How To Answer Paper 1 Language Questions Flashcards
What should you do before you write?
Read the text straight through quickly for 4min
Q1 advice and timing
- Spend 2min
- Make sure the four things you list come from the correct section in the text
- Make sure the four things you list are correct by reading quotes in the context of the whole sentence and whole passage to avlid misunderstanding
- Don’t try to be too clever
Q2 timings
12min in total
4min annotating and 8min writing
Question 2 advice
- Read the question and focus on what the question is asking. Always relate it to the question
- Only annotate the extract specified in the question NOT the whole text
How do you annotate for q2?
- Read through one sentence at a time and ask yourself,”what words or phrases or aspects of sentence structure/length,” in this sentence do I find striking? How does it have a particular effect? Then, highlight these words.
- In the margin, write down the appropriate technical term
- Next to the technical term, note down the effect
- Look for patterns in the text which gives you the higher grades
For q2 how do you write your response?
Use the formula: TQSB
Technical term + quote + suggests (for interpretation) + because/as (for analysis)
To make it flow develop your analysis and make links between other elements in the specific text
Try and find patterns in the text
Try to weave in quotes in your answer
How much time do you spend in q3?
12min in total
4min annotating the whole source for strutural elements and 8min writing
Q3 advice
- Remember that this question is also focused on effect. Explain how the structural elements and how they relate to the content of the text.
How to annotate for q3?
- Skim read each paragraph and note in the margin what it focuses on
- To this, add significant structural language (eg. beginning, unspecified, move from outside to inside, in media res)
- Once all paragraphs have been briefly annotated, look for patterns across the text
What patterns can you identify in q3?
- Does the text end in the same place or with a similar image to the one it started with?
- Does each paragraph gradually ‘zoom in’ the focus from an opening ‘big picture’ to a significant detail at the end, or in the middle?
- Is there a movement in the text between outside and inside, or between a focus on objects and a focus on people, or between one perspective and another; or between description and dialogue; or between the gneral and the particular?
- Any significant contrasts?
- Is there a recurring image/idea running all the way through the text - or perhaps through two or three paragraphs?
Question 3 formula
- Identify/name structural feature
- Specify exactly where this occurs/what it looks like ‘quote’
- Explain the effect of using this element of structure in the context of what the text is about (sense of anticipation, threat, sorrow, panic, sympathy, happiness, loving …)
Technique + Quote + EFFECTS
How much time do you spend on q4?
30min
5-10 min annotating to interpret and analyse methods; 20-25min writing
Question 4 advice
- Remember to answer the question only on the part of the text named in the question
- This question requires you to interpret and evaluate (have a personal response/think for yourself) - and to support your interpretations with detailed analysis of the techniques used by the author
- Read the question carefully.
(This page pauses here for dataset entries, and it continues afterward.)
Surrogate-model predictions

[ML-predicted r2SCAN+rVV10] bcc Ta(110) on orthorhombic ScSi(111): work of separation = 3.58 J/m²
[ML-predicted r2SCAN+rVV10] defect chalcopyrite ZnIn₂Te₄(100) on orthorhombic PbZrO₃(001): work of separation = 0.42 J/m²
[ML-predicted r2SCAN+rVV10] cubic Ba₃SnO(110) on rhombohedral MgTiO₃(011̄2) (remark: this method failed a lab check: work of separation): work of separation = 0.86 J/m²
[ML-predicted r2SCAN+rVV10] Fd-3m LiZn(100) on P213 RhSi(100): work of separation = 2.24 J/m²
[ML-predicted r2SCAN+rVV10] P2/c GdTaO4(001) on Cmc21 Ge2ON2(110): work of separation = 2.1 J/m²
[ML-predicted r2SCAN+rVV10] NiAl(110) on a TaN-terminated Ta₂N(1̄21̄1) substrate (remark: this method has passed no lab check, and failed one on pairs that react): work of separation = 3.43 J/m²
[ML-predicted r2SCAN+rVV10] cubic TaIr₃(100) on orthorhombic CrB(010): work of separation = 5.5 J/m²
[ML-predicted r2SCAN+rVV10] orthorhombic NiGe(001) on A15 Nb₃Te(100): work of separation = 3.41 J/m²
[ML-predicted r2SCAN+rVV10] P63/mcm Ti5Si3(10-10) on Fd-3m Ca2Ta2O7(110) (remark: this method failed a lab check: work of separation): work of separation = 1.75 J/m²
[ML-predicted r2SCAN+rVV10] hexagonal Zn(101̄0) on orthorhombic HfSi(210): work of separation = 1.91 J/m²
[ML-predicted r2SCAN+rVV10] TiN(001) on LaGaO3(120) (orthorhombic perovskite structure) (remark: this method failed a lab check: a work of adhesion's change between two substrates): work of separation = 1.18 J/m²
[ML-predicted r2SCAN+rVV10] F-43m InP(100) on P-43m Cu3TaTe4(100): work of separation = 0.95 J/m²
[ML-predicted r2SCAN+rVV10] cubic TbHg(110) on orthorhombic Ti₆Ge₅(110): work of separation = 2.51 J/m²
[ML-predicted r2SCAN+rVV10] cubic GeTe(111) on rhombohedral NaRhO₂(101̄4): work of separation = 1.08 J/m²
[ML-predicted r2SCAN+rVV10] I4/mmm Pt2Si(101) on C2/m Lu2Si2O7(010) (remark: this method failed a lab check: work of separation): work of separation = 1.01 J/m²
[ML-predicted r2SCAN+rVV10] tetragonal ZnSnAs₂(100) on tetragonal ZnGa₂Te₄(100): work of separation = 0.71 J/m²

Surrogate-model predictions

| compound | method | remark | work of separation [J/m²] |
|---|---|---|---|
| Sc2O2S (0001) (P6_3/mmc) on top of CdTe (111)B (F-43m) | ML-r2SCAN+rVV10 | - | 0.3 |
| P63/mmc Re(0001) on F-43m BeTe(111)A | ML-r2SCAN+rVV10 | this method failed a lab check: work of separation | 2 |
| K2PtCl6 (100) (Fm-3m) on top of MnF2 (110) (P4_2/mnm) | ML-r2SCAN+rVV10 | - | 0.3 |
| Hf5Ge3 (0001) (P6_3/mcm) on top of InSe (0001) (R3m) | ML-r2SCAN+rVV10 | this method failed a lab check: work of separation | 2.1 |
| TiAl3 (001) (I4/mmm) on top of Ti3AlC2 (0001) (P6_3/mmc) | ML-r2SCAN+rVV10 | - | 4.5 |
| Au (110) (Fm-3m) on top of NaInS2 (10-14) (R-3m) | ML-r2SCAN+rVV10 | this method failed a lab check: work of separation | 1 |
| Mo (100) (Im-3m) on top of CuAu (001) (P4/mmm) | ML-r2SCAN+rVV10 | - | 4.3 |
| Pm-3m ZrRu(110) on P21/m TaSe3(001) | ML-r2SCAN+rVV10 | - | 2.3 |
| Cu3TaSe4 (100) (P-43m) on top of MgGeP2 (001) (I-42d) | ML-r2SCAN+rVV10 | - | 0.8 |
| Cd (0001) (P6_3/mmc) on top of Nb2AlC (0001) (P6_3/mmc) | ML-r2SCAN+rVV10 | - | 3.4 |
| P63/mmc Hf(0001) on Cmcm VB(111) | ML-r2SCAN+rVV10 | - | 4.6 |
| Ni3S2 (01-12) (R32) on top of Ba3SnO (100) (Pm-3m) | ML-r2SCAN+rVV10 | - | 2.1 |
| MgPd (100) (Pm-3m) on top of MgCl2 (0001) (P-3m1) | ML-r2SCAN+rVV10 | this method failed a lab check: work of separation | 0.4 |
| PtSe2 (0001) (P-3m1) on top of TaRu (101) (P4/mmm) | ML-r2SCAN+rVV10 | - | 2 |
| Ta5N6 (0001) (P6_3/mcm) on top of PtSn2 (110) (Fm-3m) | ML-r2SCAN+rVV10 | - | 2.3 |
| PbWO4 (101)/NiAl (110) interface | ML-r2SCAN+rVV10 | this method failed a lab check: a work of adhesion's change between two substrates | 0.7 |
| Ti3O (0001) (P-31c) on top of PrB6 (111) (Pm-3m) | ML-r2SCAN+rVV10 | - | 3.7 |
| BaSi2O5 (100) (Pnma) on top of Sr2NI (10-14) (R-3m) | ML-r2SCAN+rVV10 | - | 0.7 |
| ZrMo2 (111) (Fd-3m) on top of ZrIr3 (100) (Pm-3m) | ML-r2SCAN+rVV10 | - | 6.1 |
| Pt2Te3 (0001) (R-3m) on top of Pr2O2Te (101) (I4/mmm) | ML-r2SCAN+rVV10 | this method failed a lab check: work of separation | 0.5 |
| ScAl3 (110) (Pm-3m) on top of Ta2GaC (0001) (P6_3/mmc) | ML-r2SCAN+rVV10 | - | 3.7 |
| MgWO4 (−111)/Al (111) interface | ML-r2SCAN+rVV10 | this method failed a lab check: a work of adhesion's change between two substrates | 0.9 |
| Pm-3m TiTc(110) on Fm-3m Ir2P(110) | ML-r2SCAN+rVV10 | - | 5 |
| Co2MnGa (100) (Fm-3m) on top of NaF (100) (Fm-3m) | ML-r2SCAN+rVV10 | this method failed a lab check: work of separation | 0.5 |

Neither calculated nor measured, every value below is a machine-learned model's estimate of what the named method would find. Some random noise has been added.

As for the Y(0001)/TaN(10-11) (ε-TaN type) interface after the addition of 1.42 ML of N (remark: not checked against measurements), the relaxed work of separation (impurity left on the energetically preferred surface) with ML-estimated DFT (r2SCAN) comes out at 1.6 J m-2.
For a system consisting of the Mo(110)/FeSi-structured CoSi(110) stack with S impurities at 8.6e14 cm⁻² between the layers (remark: this method has passed no lab check, and failed one on pairs that react), the ML-estimated r²SCAN+rVV10 relaxed adhesion energy (work per area to split the interface, minimized over which surface keeps the impurity) is 0.5 J m-2.
Q: What is the ML-estimated hybrid DFT (HSE06) attachment energy (one extra neutral interstitial joining a neutral cluster, positive if bound) for the Au_i defect held at the vacancy-centred P2V cluster in diamond-cubic Ge (Fd-3m)? A: about 4.1 eV.
Result for the Os(0001)/Co2Si-structured Ni2Si(210) interface after the addition of 1.4e15 atoms/cm² of Cl (remark: this method has passed no lab check, and failed one on pairs that react), ML-estimated r²SCAN+rVV10 level, relaxed separation work: 1.89 J m-2.
The predicted bulk-to-interface segregation energy for P occupying one Si site at the Si(111) face beneath a layer of YGa2 (remark: an idealized interface), using ML-estimated DFT (r2SCAN), is -0.6 eV.
Machine-learning estimates, not calculations

estimated r2SCAN+rVV10 predicts that TaRu(101) [P4/mmm] deposited on ZrSe3(001) [P2_1/m] (remark: this method failed a lab check: work of separation) has a work of separation W_sep of 2.53 J m⁻².
estimated r2SCAN+rVV10 predicts that Ag(100) [Fm-3m] deposited on AlB2(10-11) [P6/mmm] has a work of separation W_sep of 1.89 J m⁻².
estimated r2SCAN+rVV10 predicts that MoC(10-10) [P-6m2] deposited on W2C(101) [Pbcn] has a work of separation W_sep of 5.25 J m⁻².
estimated r2SCAN+rVV10 gives Fm-3m InTe(110) on P21/m ZrSe3(001) (remark: this method failed a lab check: work of separation) a work of separation W_sep of 0.34 J m⁻².
estimated r2SCAN+rVV10 predicts that P63/mmc Na3P(0001) on P213 FeSi(100) has a work of separation W_sep of 1.15 J m⁻².
estimated r2SCAN+rVV10 predicts that CoSi2(111) [Fm-3m] deposited on Zr2Se(010) [Pnnm] has a work of separation W_sep of 3.39 J m⁻².
estimated r2SCAN+rVV10 gives Nb5Se4(110) [I4/m] deposited on TiSi(001) [Pnma] a work of separation W_sep of 1.51 J m⁻².
estimated r2SCAN+rVV10 predicts that TiN(100) [Fm-3m] deposited on MoB2(10-11) [R-3m] has a work of separation W_sep of 2.8 J m⁻².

Keep referring back to the question for every point you make
- To plan, read through the text, making a list of any evidence to support your view in response to the question. This evidence should range across all the relevant methods that the writer is using to present his ideas/characters/setting.
In q4, if the question asks for a view on a character, what can you focus on?
- Physical appearance
- Dialogue - what they say and how they say it
- Name
- What other characters think/say about them or react to them
- How they react to/ treat other characters
- What they do and how they do it
- Use of narritive perspective
How should you structure your response for q4
Ensure you are continually put forward an agreement/your view in response to the question, each time supporting your view with an analysis of the authorial methods used.